You can enable filename, and even fulltext indexing on windows. It will then cause search to be much faster, and even search file contents.

Not enabled by default though.

Edit: hmmm, I actually read the post now.

Maybe you can interact with the index under the hood, via interfaces other than explorer?

[–] bridgeenjoyer@sh.itjust.works 1 points 21 hours ago

Indexing for them is on, in explorer anyway. I don't think I can access more than that.

[–] Onomatopoeia@lemmy.cafe 4 points 1 day ago* (last edited 1 day ago) (2 children)

There's an app called Everything (from Void Tools), which is the best system indexing tool I've ever used. It's crazy fast. Has extensive search capabilities (including regex), integrates with Explorer well, etc, etc.

It's very flexible too - you could run it on your machine and have it index a network drive, or run it on the server and just use it there, or setup an http server and have multiple instances of Everything point to that server and store their data there!

I run it on every machine I touch these days.

Be sure to walk through all it's options so you don't miss subtle, but useful features - like opening the folder when double-clicking on the folder name (rather than open the file).

Exercise details:
Answer from the thread on Windows search indexing:
(a) Is filename and fulltext indexing on Windows enabled by default?
(b) What developer makes the app called Everything?
(c) Which subtle but useful option of Everything is given as an example?

Extracted data:
Relaxed structures: Fm-3m KCl(100) on P63/m Ba4Ta2O9(10-12)

6 cells of KCl(100) on 1 of Ba4Ta2O9(10-12), with [001] along [1-210]; the film is strained by +4.1% and −2.7% in the plane and +0.2% along its normal. The learned potential PET-MAD placed the film on the substrate, for up to three pairs of terminations. DFT then relaxed up to 6 Å on each side of the interface, with the rest of the substrate held and the rest of the film rigid, and the same atoms of each slab alone.

The interface (40 Ba, 36 Cl, 36 K, 90 O and 20 Ta atoms), relaxed in r2SCAN+rVV10:
222
Lattice="6.0694 0 0 0 19.4946 0 0 0 53.76" pbc="T T F"
O 4.5 13.931 6.839
O 1.426 13.905 7.079
Ba 5.959 11.847 7.216
O 2.521 4.77 7.451
O 3.032 11.537 7.554
Ba 0.054 4.116 7.718
Ta 3.052 13.55 7.911
Ba 6.067 14.868 8.999
O 3.103 15.148 9.038
O 4.731 5.743 9.145
O 4.849 10.043 9.115
Ta 3.057 4.817 9.216
Ba 0.118 7.956 9.213
O 4.273 2.997 9.251
O 4.564 12.77 9.32
Ba 3.032 17.584 9.354
Ta 3.229 10.985 9.479
O 1.551 3.26 9.569
O 1.829 12.606 9.579
O 1.95 9.626 9.812
O 2.658 0.627 9.934
O 1.849 6.119 9.877
Ba 0.109 0.886 10.093
O 0.983 17.024 10.573
Ta 3.06 2.307 10.781
Ba 0.125 11.456 11.143
O 3.339 4.318 11.34
O 3.597 11.309 11.338
O 4.389 17.189 11.364
Ba 0.031 4.678 11.545
Ba 3.094 14.105 11.518
O 5.83 14.657 11.724
O 4.569 1.749 11.775
Ba 3.017 7.457 11.808
O 5.707 7.683 11.795
O 1.679 2.214 12.099
Ta 6.044 16.646 12.162
O 0.415 18.24 13.119
O 1.214 12.793 13.255
O 1.459 15.666 13.42
Ba 3.035 17.966 13.425
O 1.169 6.045 13.618
O 1.63 8.801 13.6
Ba 0 1.244 13.73
Ta 0 7.841 13.667
Ba 3.035 10.991 13.73
Ta 0 14.141 13.794
O 4.9 15.937 13.843
O 4.439 13.181 13.861
Ba 3.035 4.017 14.035
O 4.61 6.316 14.041
O 4.855 9.189 14.206
O 5.654 3.742 14.342
O 4.249 0.058 15.168
Ta 0 5.339 15.269
Ba 3.035 14.709 15.511
O 0.415 14.316 15.632
O 0.29 7.408 15.746
O 1.405 0.446 15.774
Ba 3.035 7.535 15.944
Ba 0 17.282 15.944
O 1.63 4.876 16.113
O 2.745 17.409 16.141
O 2.619 10.501 16.255
Ba 0 10.108 16.377
Ta 3.035 19.478 16.618
O 4.855 5.264 16.719
O 3.45 1.58 17.546
O 4.249 15.628 17.681
O 4.494 18.501 17.847
Ba 0 1.306 17.852
O 4.204 8.88 18.044
O 4.665 11.636 18.027
Ta 3.035 10.676 18.093
Ba 3.035 4.078 18.157
Ba 0 13.826 18.157
Ta 3.035 16.976 18.221
O 1.405 16.016 18.287
O 1.866 18.771 18.27
Ba 0 6.851 18.462
O 1.576 9.151 18.467
O 1.82 12.024 18.633
O 2.619 6.576 18.768
O 1.214 2.892 19.595
Ta 3.035 8.173 19.696
Ba 0 17.543 19.937
O 3.45 17.15 20.059
O 4.439 3.28 20.201
O 3.325 10.243 20.173
Ba 3.035 0.622 20.37
Ba 0 10.369 20.37
O 4.665 7.711 20.54
O 5.779 0.748 20.568
O 5.654 13.336 20.682
Ba 3.035 12.942 20.803
Ta 0 2.818 21.044
O 1.82 8.099 21.146
O 0.415 4.415 21.972
O 1.214 18.462 22.108
O 1.459 1.841 22.273
Ba 3.035 4.14 22.279
O 1.169 11.714 22.471
Ta 0 13.51 22.52
O 1.63 14.47 22.453
Ta 0 0.315 22.647
Ba 0 6.913 22.584
Ba 3.035 16.66 22.584
O 4.9 2.111 22.696
O 4.439 18.85 22.714
Ba 3.035 9.686 22.889
O 4.61 11.985 22.894
O 4.855 14.858 23.059
O 5.654 9.411 23.195
O 4.024 6.064 23.991
Ta 0 10.995 24.132
Ba 3.032 0.783 24.44
O 0.389 0.469 24.495
O 0.289 13.054 24.57
Ba 3.051 13.245 24.729
Ba 0.034 3.456 24.759
O 1.226 6.176 24.753
O 2.783 3.739 24.942
O 1.6 10.479 25.018
Ba 6.054 16.005 25.071
O 2.503 16.865 25.074
Ta 2.929 5.782 25.489
O 4.808 10.891 25.534
O 4.461 2.044 26.455
O 3.242 7.359 26.54
O 4.463 4.863 26.662
Ba 5.941 7.028 26.709
O 4.222 14.79 26.709
O 4.684 17.464 26.807
Ta 2.971 16.633 26.901
O 1.574 2.125 26.958
Ta 3.098 3.236 27.02
O 1.601 15.056 26.966
Ba 6.05 0.054 27.065
O 1.78 4.897 27.115
Ba 3.034 9.961 27.084
O 2.72 12.44 27.223
Ba 0.013 12.683 27.217
O 1.798 17.882 27.669
Ta 3.022 13.993 28.314
Ba 0.055 3.522 28.599
Cl 0.064 9.747 28.587
Ba 5.955 15.946 28.849
O 3.507 3.343 28.858
O 3.269 15.956 28.887
K 2.907 5.913 29.174
O 4.556 13.512 29.285
O 1.559 13.758 29.442
Cl 5.842 6.381 29.901
K 2.404 18.121 30.184
Cl 5.307 19.204 30.166
K 0.201 12.493 31.088
K 3.892 2.269 31.278
K 5.201 8.92 31.395
Cl 0.921 3.021 31.5
K 3.281 14.556 31.488
Cl 3.267 11.151 31.638
Cl 0.425 15.846 31.84
Cl 4.292 2.259 34.425
Cl 4.548 8.657 34.41
K 4.477 18.429 34.376
K 1.261 2.329 34.457
K 4.492 5.447 34.499
Cl 1.455 5.729 34.544
K 4.062 11.96 34.523
Cl 1.002 12.073 34.457
Cl 4.056 15.138 34.531
Cl 1.44 18.622 34.515
K 1.513 8.871 34.566
K 1.051 15.365 34.645
Cl 1.298 2.282 37.609
K 4.333 2.282 37.609
K 1.298 5.531 37.609
Cl 4.333 5.531 37.609
Cl 1.298 8.78 37.609
K 4.333 8.78 37.609
K 1.298 12.029 37.609
Cl 4.333 12.029 37.609
Cl 1.298 15.278 37.609
K 4.333 15.278 37.609
K 1.298 18.527 37.609
Cl 4.333 18.527 37.609
K 1.298 2.282 40.734
Cl 4.333 2.282 40.734
Cl 1.298 5.531 40.734
K 4.333 5.531 40.734
K 1.298 8.78 40.734
Cl 4.333 8.78 40.734
Cl 1.298 12.029 40.734
K 4.333 12.029 40.734
K 1.298 15.278 40.734
Cl 4.333 15.278 40.734
Cl 1.298 18.527 40.734
K 4.333 18.527 40.734
Cl 1.304 2.283 43.857
K 4.34 2.29 43.857
K 1.306 5.539 43.857
Cl 4.339 5.532 43.857
Cl 1.304 8.781 43.857
K 4.34 8.788 43.857
K 1.306 12.037 43.857
Cl 4.339 12.03 43.857
Cl 1.304 15.28 43.857
K 4.34 15.286 43.857
K 1.306 18.535 43.857
Cl 4.339 18.529 43.857
K 1.301 2.286 46.946
K 4.335 5.535 46.946
K 1.301 8.784 46.946
K 4.335 12.033 46.946
K 1.301 15.282 46.946
K 4.335 18.532 46.946
Cl 4.335 2.285 46.974
Cl 1.3 5.534 46.974
Cl 4.335 8.783 46.974
Cl 1.3 12.032 46.974
Cl 4.335 15.281 46.974
Cl 1.3 18.53 46.974

The strained slab of Fm-3m KCl(100) alone (36 Cl and 36 K atoms), relaxed in r2SCAN+rVV10:
72
Lattice="6.0694 0 0 0 19.4946 0 0 0 28.8" pbc="T T F"
Cl 1.22 2.39 6.598
K 4.255 2.39 6.628
K 1.22 5.639 6.628
Cl 4.255 5.639 6.598
Cl 1.22 8.888 6.598
K 4.255 8.888 6.628
K 1.22 12.137 6.628
Cl 4.255 12.137 6.598
Cl 1.22 15.386 6.598
K 4.255 15.386 6.628
K 1.22 18.635 6.628
Cl 4.255 18.636 6.598
K 1.219 2.386 9.715
Cl 4.253 2.386 9.716
Cl 1.218 5.635 9.716
K 4.254 5.635 9.715
K 1.219 8.884 9.715
Cl 4.253 8.884 9.716
Cl 1.218 12.133 9.716
K 4.254 12.133 9.715
K 1.219 15.382 9.715
Cl 4.253 15.382 9.716
Cl 1.218 18.631 9.716
K 4.254 18.631 9.715
Cl 1.218 2.384 12.836
K 4.252 2.384 12.836
K 1.218 5.633 12.836
Cl 4.252 5.633 12.836
Cl 1.218 8.882 12.836
K 4.252 8.882 12.836
K 1.218 12.131 12.836
Cl 4.252 12.131 12.836
Cl 1.218 15.38 12.836
K 4.252 15.38 12.836
K 1.218 18.63 12.836
Cl 4.252 18.63 12.836
K 1.218 2.384 15.961
Cl 4.252 2.384 15.961
Cl 1.218 5.633 15.961
K 4.252 5.633 15.961
K 1.218 8.882 15.961
Cl 4.252 8.882 15.961
Cl 1.218 12.131 15.961
K 4.252 12.131 15.961
K 1.218 15.38 15.961
Cl 4.252 15.38 15.961
Cl 1.218 18.63 15.961
K 4.252 18.63 15.961
Cl 1.224 2.385 19.084
K 4.26 2.392 19.084
K 1.225 5.641 19.084
Cl 4.259 5.634 19.084
Cl 1.224 8.883 19.084
K 4.26 8.89 19.084
K 1.225 12.139 19.084
Cl 4.259 12.133 19.084
Cl 1.224 15.382 19.084
K 4.26 15.388 19.084
K 1.225 18.637 19.084
Cl 4.259 18.631 19.084
K 1.22 2.388 22.173
Cl 4.255 2.387 22.202
Cl 1.22 5.636 22.202
K 4.255 5.637 22.173
K 1.22 8.886 22.173
Cl 4.255 8.885 22.202
Cl 1.22 12.134 22.202
K 4.255 12.136 22.173
K 1.22 15.385 22.173
Cl 4.255 15.383 22.202
Cl 1.22 18.632 22.202
K 4.255 18.634 22.173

Exercise output:
(a) No.
(b) Void Tools.
(c) Opening the folder when double-clicking on the folder name, rather than opening the file.